Why you should be afraid to get married?

NO. You shouldn't. Why would you? You know, when you get married, you solat is wayyyyy better compared to those who are not married in term of the rewards. Allah will reward you double or even triple in every good deeds you do. I've read some where that 2 rakaat solah of married man, is better than 70 rakaat of those who are not married. How can you not want that? It's silly or even not grateful to think about being scared. Jodoh is a gift  from the sky (read Allah). The gift to complete you. To complete your deen. 

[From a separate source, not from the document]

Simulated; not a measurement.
{"formula": "Y2ScHfN4", "space_group": "P2/m", "property": "orbital make-up of the electronic states", "method": {"name": "r²SCAN, with Löwdin's projections of the states", "program": "our DFT code", "known_error": "In our tests on 61 crystals, our DFT code and VASP agreed within 0.05 eV on a centre and 1 point on a share nine times in ten, but another choice of orbitals often changes a share by 10 to 60% of itself, and typically moves a centre by 0.1 eV, or by 0.3 for an early metal's d and 0.7 for a metal's p."}, "notes": ["Our DFT code projects the states on free atoms' orbitals, made orthogonal by Löwdin's method, and our own script averages over energy, so counts and shares are approximate.", "A shell's centre is the mean energy of the middle 80% of its filled states, over all its element's atoms, and its marks are the means around their 10% and 90% points. Its count includes its share of the bonds, so a formally empty shell has one too.", "What a shell has below the lowest energy that is counted, as in the 2s bands of N, O and F, is left out, so its count can be short.", "Energies are from the Fermi level, and states are counted down to −12 eV. A shell may have gaps between its marks, so its centre is a mean and needn't be a level. Weight in a distant band can pull a mark far out, and the centre too.", "Densities of states are of both spins, and are converged to about 5%, except beside narrow peaks and in dips. Those at the Fermi level are averaged over about 0.1 eV, so beside a steep edge they take in its tail.", "The rest of the states lies in shells that aren't named, such as most elements' outer s, or in no orbital, as between the atoms. Most metals' empty p shells aren't projected on, so their neighbours' counts and shares take in part of that weight.", "The d shells of Y and Sc are wide enough to take in part of the neighbours' states, so their weight in the filled states and at the Fermi level can be too high.", "These states are calculated without spin–orbit coupling, which would split Hf 5d."], "structure": {"cell": {"a": 5.725, "b": 3.308, "c": 5.772, "beta": 109.24}, "sites": [["Y", "1a", 0, 0, 0], ["Y", "1e", 0.5, 0.5, 0], ["Sc", "1f", 0, 0.5, 0.5], ["Hf", "1g", 0.5, 0, 0.5], ["N", "2m", 0.2486, 0, 0.7306], ["N", "2n", 0.2611, 0.5, 0.2714]], "relaxed_in": "r²SCAN", "starting_structure": "a calculated one from the Alexandria database"}, "values": {"filled_shells": {"Y 4d": {"electrons_per_atom": 1.6, "centre_eV": -3.91, "lower_mark_eV": -5.7, "upper_mark_eV": -1.2}, "Sc 3d": {"electrons_per_atom": 1.4, "centre_eV": -3.79, "lower_mark_eV": -5.4, "upper_mark_eV": -1.5}, "Hf 5d": {"electrons_per_atom": 2.1, "centre_eV": -4.39, "lower_mark_eV": -5.8, "upper_mark_eV": -1.7}, "N 2p": {"electrons_per_atom": 4.2, "centre_eV": -4.08, "lower_mark_eV": -5.6, "upper_mark_eV": -2.9}}, "states_at_the_fermi_level_per_eV_per_atom": 0.14, "mean_states_per_eV_per_atom_in_ranges_from_the_fermi_level": {"−1.5 to 0 eV": 0.083, "−0.3 to 0 eV": 0.13, "0 to 0.3 eV": 0.17, "0 to 1.5 eV": 0.24}, "shares_at_the_fermi_level_percent": {"Y 4d": 40, "Hf 5d": 22, "N 2p": 18, "Sc 3d": 18, "the rest": 2}, "states_at_the_fermi_level_per_eV_per_atom_of_its_element": {"Y 4d": 0.23, "Sc 3d": 0.2, "Hf 5d": 0.25, "N 2p": 0.051}}, "ground_state": {"method": "r²SCAN", "program": "our DFT code", "energy_above_hull_meV_per_atom": 20, "magnetic_order": "none"}, "notes_on_the_results": {"notes": ["Within 1.5 eV of the Fermi level the density of states, per eV and atom and averaged over about 0.1 eV, is highest (0.35) at the upper end of that range. Within 1.5 eV of the Fermi level it is lowest (0.015) at the lower end of that range."]}, "run_times": {"this_property": ["Our DFT code, r²SCAN single point with density of states (8 atoms, 539 k-points, 2,880-point k-mesh for the density of states): 27 s on 16 vCPUs (AMD EPYC)."]}}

"And of His signs is that He created for you mates from among yourselves that you may dwell in tranquility with them and He placed between you affection and mercy between your hearts: verily in that are signs for those who reflect." (Surah Al Rum 30:21)




With that, I'm a happy bride to be.

7 days to go. Hew Hew Hew

Truly, 
Fareha

Wednesday, May 14, 2014

I'm engaged

Assalamualaikum.

Okey. Hurm, how do I start this so that it doesn't sound so euwww dan orang yang baca rasa nak muntah sebab kegelian. Hahaha. Ok la, let's get started.So, I'm officially engaged to Amirul. We started as friend because I always wanted to marry someone I know by myself. I want to marry  someone I know in person before anything else because what you heard from other might some kind of exaggeration or even a lie. I know his personality first and eventually getting to know him day by day. I'm not into match making and arrange marriage thingy. 

I understand as human he has flaws. I have flaws too. It's impossible to be perfect. Mana lah boleh kau nak cari orang yang perfect. Contoh kau nak cantik dan hot macam Megan Fox tu kan. Tapi nak yang baik dan solehah macam Anna Althafunnisa. Both just don't tally.

Be realistic. 

Amirul,
Thank you for not giving up on me. Despite me being heartless sometimes, not knowing what I want life (which I actually do, but I'm too shy to tell you) and sometimes I give no reaction to you (I have to understand you're an extrovert person).I'm trying my very best to keep up with your hyper activeness. Hahaha. I never want to disappoint you. Sorry for the joke that you can't accept. Amirul, thank you. Thank you for making me believe good guy still exist.

I love you. I love you so much. I have no word to describe how much I love you. It's beyond what I could comprehend. I understand, I should not love human like more that the creator. I completely understand that. The love for Allah is eternity. Insyaallah. Amirul, thank you for making my life come fresh and alive.

Izzati said she's officially off market when she got engaged. I was amused. Me? When I'm engaged and  I'm officially not looking for any guy. I choose to be faithful the man that I love. Semoga perkahwinan yang bakal dibina akan meningkatkan keimanan dan kami lebih mengagungi kuasa Allah s.w.t dengan nikmat kasih sayang dari mu melalui insan-insan disekeliling kami. 19 days to go and I'm nervous like heck!

I know this post is so mushy. Please excuse me for the jiwang karatness overload. Hehehe


Sincerely, 
Fareha 

Sunday, May 11, 2014

Warm Up

It has been 2 month. The last time I writing was on his birthday. Busy. Tapi tak tahu la busy apa. Just banyak kerja. So, jadi super kalut. Dah la aku memang jenis kalut. Disebabkan aku jalan laju, cakap laju, pegang barang pun laju-laju, orang nampak aku macam Masyaallah, kalut nya budak ni. Padahal aku cool je sebenarnya. Gitu pulak eh. Ntah. Aku rasa aku dah terbiasa buat kerja laju.